◆ Task description
According to the page excerpt on Amway (Malaysia) Holdings Berhad below, why did the group's FY23 core earnings beat expectations? Answer in one sentence.

◆ Page excerpt

..............................

TA Sector Research

Amway (Malaysia) Holdings Berhad - Challenging Year ahead

sectoranalyst
Publish date: Thu, 29 Feb 2024, 11:24 AM

Review

  • AMWAY’s FY23 core earnings of RM123.8mn beat expectations, accounting for 106% and 115% of ours and consensus’ full-year estimates, respectively. The earnings outperformed due to lower-than-expected operating expenses.
  • The group declared a fourth interim dividend of 5.0sen/share and a special single-tier interim dividend of 40.0sen/share (4QFY22: 23.0sen/share), bringing the YTD dividend to 60.0sen/share higher than corresponding period last year (FY22: 38.0sen/share).
  • YoY, In FY23, its revenue reduced by 7.0% YoY, which can be attributed to weaker sales of health wellness products as well as home appliances. Core PBT increased 44.1% YoY to RM160.4mn due to increase in ASP and lower sales, resulting in lower sales incentives payout.

..............................

◆ Information provided

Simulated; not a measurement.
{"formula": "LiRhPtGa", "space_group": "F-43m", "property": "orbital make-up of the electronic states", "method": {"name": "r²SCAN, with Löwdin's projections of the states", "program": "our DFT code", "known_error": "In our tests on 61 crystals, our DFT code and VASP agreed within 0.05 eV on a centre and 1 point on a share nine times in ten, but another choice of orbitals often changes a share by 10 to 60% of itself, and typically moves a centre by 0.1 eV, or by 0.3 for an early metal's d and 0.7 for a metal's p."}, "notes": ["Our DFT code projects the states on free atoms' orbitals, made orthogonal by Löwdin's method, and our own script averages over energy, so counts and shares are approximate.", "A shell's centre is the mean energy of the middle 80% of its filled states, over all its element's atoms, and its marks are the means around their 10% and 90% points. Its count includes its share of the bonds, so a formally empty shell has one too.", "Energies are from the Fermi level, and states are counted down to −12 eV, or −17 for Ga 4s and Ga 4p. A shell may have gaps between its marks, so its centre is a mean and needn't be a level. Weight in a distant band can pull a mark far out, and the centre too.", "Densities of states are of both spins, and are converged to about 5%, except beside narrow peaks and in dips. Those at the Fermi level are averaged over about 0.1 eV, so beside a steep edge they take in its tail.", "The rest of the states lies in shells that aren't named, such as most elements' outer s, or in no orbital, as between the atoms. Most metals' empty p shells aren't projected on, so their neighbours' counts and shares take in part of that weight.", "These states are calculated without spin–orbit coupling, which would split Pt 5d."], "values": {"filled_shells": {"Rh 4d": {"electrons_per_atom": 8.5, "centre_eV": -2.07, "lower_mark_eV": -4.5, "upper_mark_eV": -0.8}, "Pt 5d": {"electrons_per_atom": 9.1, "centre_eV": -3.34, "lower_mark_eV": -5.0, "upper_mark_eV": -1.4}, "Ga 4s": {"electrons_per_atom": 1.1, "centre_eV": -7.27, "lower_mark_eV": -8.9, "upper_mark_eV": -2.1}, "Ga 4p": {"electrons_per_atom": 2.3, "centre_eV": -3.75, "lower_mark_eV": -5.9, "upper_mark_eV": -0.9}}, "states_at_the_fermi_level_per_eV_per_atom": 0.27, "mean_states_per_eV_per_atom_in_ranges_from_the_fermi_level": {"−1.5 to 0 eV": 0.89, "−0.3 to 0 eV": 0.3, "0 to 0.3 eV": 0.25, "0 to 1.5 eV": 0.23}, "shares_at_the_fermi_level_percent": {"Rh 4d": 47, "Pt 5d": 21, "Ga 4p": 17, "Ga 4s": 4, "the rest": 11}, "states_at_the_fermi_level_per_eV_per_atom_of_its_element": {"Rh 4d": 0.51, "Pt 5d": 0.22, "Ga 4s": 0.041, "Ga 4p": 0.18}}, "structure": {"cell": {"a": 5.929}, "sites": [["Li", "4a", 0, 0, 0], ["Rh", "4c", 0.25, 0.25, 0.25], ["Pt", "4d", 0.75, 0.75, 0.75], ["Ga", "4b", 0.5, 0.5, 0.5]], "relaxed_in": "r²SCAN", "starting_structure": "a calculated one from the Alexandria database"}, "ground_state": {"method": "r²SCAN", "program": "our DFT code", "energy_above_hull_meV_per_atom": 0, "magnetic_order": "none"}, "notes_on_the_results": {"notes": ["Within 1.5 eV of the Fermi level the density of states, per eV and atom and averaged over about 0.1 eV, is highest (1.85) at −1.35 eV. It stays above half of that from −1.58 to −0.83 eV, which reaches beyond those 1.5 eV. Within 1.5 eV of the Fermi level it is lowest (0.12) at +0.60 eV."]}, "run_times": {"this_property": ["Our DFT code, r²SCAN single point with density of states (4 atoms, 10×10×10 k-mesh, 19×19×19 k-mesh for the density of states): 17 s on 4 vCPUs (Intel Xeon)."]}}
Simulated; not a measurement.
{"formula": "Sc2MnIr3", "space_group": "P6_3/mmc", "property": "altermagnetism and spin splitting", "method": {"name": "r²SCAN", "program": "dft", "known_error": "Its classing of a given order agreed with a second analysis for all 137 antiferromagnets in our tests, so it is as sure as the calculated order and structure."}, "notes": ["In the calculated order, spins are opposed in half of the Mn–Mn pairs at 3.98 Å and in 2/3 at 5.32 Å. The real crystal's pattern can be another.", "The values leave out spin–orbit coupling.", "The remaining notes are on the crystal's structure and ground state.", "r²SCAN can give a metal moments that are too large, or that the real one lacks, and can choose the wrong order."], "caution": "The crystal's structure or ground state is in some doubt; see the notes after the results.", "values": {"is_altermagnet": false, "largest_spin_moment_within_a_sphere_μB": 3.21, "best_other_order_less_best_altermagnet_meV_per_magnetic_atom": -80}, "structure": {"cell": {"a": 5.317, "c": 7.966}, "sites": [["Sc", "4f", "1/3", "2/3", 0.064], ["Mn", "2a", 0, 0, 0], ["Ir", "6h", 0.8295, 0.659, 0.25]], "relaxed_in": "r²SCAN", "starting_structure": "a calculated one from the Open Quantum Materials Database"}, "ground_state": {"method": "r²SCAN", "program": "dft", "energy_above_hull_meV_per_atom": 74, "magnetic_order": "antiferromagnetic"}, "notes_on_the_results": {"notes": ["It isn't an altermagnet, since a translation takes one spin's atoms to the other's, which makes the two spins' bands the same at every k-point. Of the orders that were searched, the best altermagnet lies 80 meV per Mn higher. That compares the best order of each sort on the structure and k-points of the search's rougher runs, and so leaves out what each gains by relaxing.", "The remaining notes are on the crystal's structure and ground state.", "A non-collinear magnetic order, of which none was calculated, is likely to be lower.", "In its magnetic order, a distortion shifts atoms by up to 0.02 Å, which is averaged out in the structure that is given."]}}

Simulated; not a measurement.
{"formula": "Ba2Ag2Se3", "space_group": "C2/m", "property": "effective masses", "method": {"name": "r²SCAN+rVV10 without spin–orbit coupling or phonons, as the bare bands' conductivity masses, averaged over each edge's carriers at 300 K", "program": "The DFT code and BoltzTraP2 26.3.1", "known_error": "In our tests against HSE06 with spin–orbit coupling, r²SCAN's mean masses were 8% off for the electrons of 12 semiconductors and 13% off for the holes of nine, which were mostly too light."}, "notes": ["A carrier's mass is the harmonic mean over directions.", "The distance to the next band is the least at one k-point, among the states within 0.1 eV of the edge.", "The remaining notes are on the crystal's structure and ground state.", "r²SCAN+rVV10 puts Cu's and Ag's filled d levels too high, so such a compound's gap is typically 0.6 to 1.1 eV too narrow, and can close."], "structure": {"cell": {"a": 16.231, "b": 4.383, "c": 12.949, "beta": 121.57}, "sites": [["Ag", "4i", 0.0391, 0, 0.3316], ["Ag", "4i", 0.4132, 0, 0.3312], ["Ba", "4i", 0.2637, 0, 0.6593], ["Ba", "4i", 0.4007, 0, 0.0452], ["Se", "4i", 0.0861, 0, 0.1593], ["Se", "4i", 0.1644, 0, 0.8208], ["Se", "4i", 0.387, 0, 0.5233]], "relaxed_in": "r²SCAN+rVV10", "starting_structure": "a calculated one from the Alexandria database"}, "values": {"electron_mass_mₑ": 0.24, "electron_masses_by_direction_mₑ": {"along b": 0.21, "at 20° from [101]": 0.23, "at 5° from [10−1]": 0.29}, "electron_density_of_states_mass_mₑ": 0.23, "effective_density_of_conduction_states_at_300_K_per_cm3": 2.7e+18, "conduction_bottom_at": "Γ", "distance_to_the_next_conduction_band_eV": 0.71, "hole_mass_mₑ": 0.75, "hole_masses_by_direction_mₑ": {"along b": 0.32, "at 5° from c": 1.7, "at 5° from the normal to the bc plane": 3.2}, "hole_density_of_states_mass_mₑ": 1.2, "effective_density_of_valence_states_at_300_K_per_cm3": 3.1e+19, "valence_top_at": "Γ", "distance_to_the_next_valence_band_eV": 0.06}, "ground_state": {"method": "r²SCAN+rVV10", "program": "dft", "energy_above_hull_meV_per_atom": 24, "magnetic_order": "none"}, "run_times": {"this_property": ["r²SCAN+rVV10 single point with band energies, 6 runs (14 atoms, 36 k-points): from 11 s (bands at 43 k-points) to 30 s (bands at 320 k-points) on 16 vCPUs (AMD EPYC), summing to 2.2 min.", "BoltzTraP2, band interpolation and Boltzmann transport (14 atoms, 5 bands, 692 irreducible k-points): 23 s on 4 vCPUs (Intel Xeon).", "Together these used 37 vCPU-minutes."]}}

..............................

◆ Exercise response
AMWAY's FY23 core earnings of RM123.8mn outperformed because operating expenses were lower than expected.